I can't post the Question without further Details, but I don't know anything, which is usefull for you to know, but Maybe it helps:
I work in a archiving Department, with the Order to archive Informations which are accessible in their Webpage, but at the end, the Look just isn't how the Creators want it to be.
I tried to use a local CSS File instead, but realised, that it is not what I want.
I have to use my workflow more often and have to take the css Files they offer and just convert the html Page correctly to PDF.
Thanks in advance for reading,
I tried to make the Code contain everything what could be important to know but Nothing more.

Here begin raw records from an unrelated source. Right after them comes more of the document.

DFT results

## Ni2IrPt2 [P2/m]
r²SCAN results
bulk modulus: 250 GPa

## Ru₃B [P3̄m1, No. 164]
r²SCAN results
bulk modulus: 323 GPa

## HfZrCN [R3m, No. 160]
r²SCAN results
bulk modulus: 255 GPa

## CeTb3Se6 [R3]
r²SCAN results
bulk modulus: 61 GPa

## Y₂Ni₂O₇ [Fd3̄m, No. 227]
r²SCAN results
bulk modulus: 208 GPa

## Ti₃W₃Re₃Pd [P4/mmm, No. 123]
r²SCAN results
bulk modulus: 256 GPa

## Ti₂TaN₃ [P6₃/mmc, No. 194]
r²SCAN results
bulk modulus: 317 GPa

## Cd3ZnP8 [P21]
r²SCAN results
bulk modulus: 65 GPa

## MoPd₂₅Sn₆ [Pm3̄m, No. 221]
r²SCAN results
bulk modulus: 174 GPa

## PbTi₂O₆ [P3̄1m, No. 162]
r2SCAN+rVV10 results
bulk modulus: 189 GPa

## TiFePt2 [Pmmn]
r²SCAN results
bulk modulus: 212 GPa

## KSc₂Hf₅N₈ [R3̄m, No. 166]
r²SCAN results
bulk modulus: 195 GPa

The Dependencies of the Project are:
- com.itextpdf kernel 7.1.7
- com.itextpdf styled-xml-parser 7.1.7
- com.itextpdf svg 7.1.7
- com.itextpdf pdfa 7.1.7
- org.slf4j-simple 1.6.1
package ueberordnungen;
import java.io.IOException;
import org.jsoup.Jsoup;
import org.jsoup.nodes.Document;
import org.jsoup.nodes.Element;
import com.itextpdf.html2pdf.ConverterProperties;
import com.itextpdf.html2pdf.HtmlConverter;
import com.itextpdf.kernel.pdf.PdfDocument;
import com.itextpdf.kernel.pdf.PdfWriter;
public class Worker3 {
public static void main(String[] args) throws IOException {
//eine spezielle URL heraus picken
String kongressURL = "https://www.egms.de/dynamic/de/meetings/vnda2019/index.htm";
Document doc = Jsoup.connect(kongressURL).get();
System.out.println("-----Titel: "+ doc.title());
Element content = doc.child(0);
content.getElementById("navigation_language").remove();
content.getElementById("navigation").remove();
content.getElementsByAttributeValue("href", "/static/css/gms-framework.css").first().remove();
content.getElementsByClass("hidden_navigation").first().remove();
content.getElementById("page").before(content.getElementById("header"));
content.getElementsByTag("script").remove();
content.getElementById("owner_links_container").attr("style", "border-top:10px solid #060");
ConverterProperties properties = new ConverterProperties();
properties.setBaseUri(kongressURL);
PdfWriter writer = new PdfWriter("content.pdf");
HtmlConverter.convertToPdf(content.html(), new PdfDocument(writer), properties);
}
}
iText 7 adds background images at a scale of one image pixel per pt, see AbstractRenderer.drawBackground
:
PdfXObject backgroundXObject = backgroundImage.getImage();
...
Rectangle imageRectangle = new Rectangle(backgroundArea.getX(), backgroundArea.getTop() - backgroundXObject.getHeight(),
backgroundXObject.getWidth(), backgroundXObject.getHeight());
...
drawContext.getCanvas().addXObject(backgroundXObject, imageRectangle);
As you see in the code, the width and height values of the image (which contain the horizontal and vertical number of pixels of the bitmap image) are used as is as width and height of a rectangle into which the image eventually is scaled. As the units used in canvas drawing operations are user space units which default to 1/72in, the image is displayed at 72 image pixels per inch or 1 image pixel per pt.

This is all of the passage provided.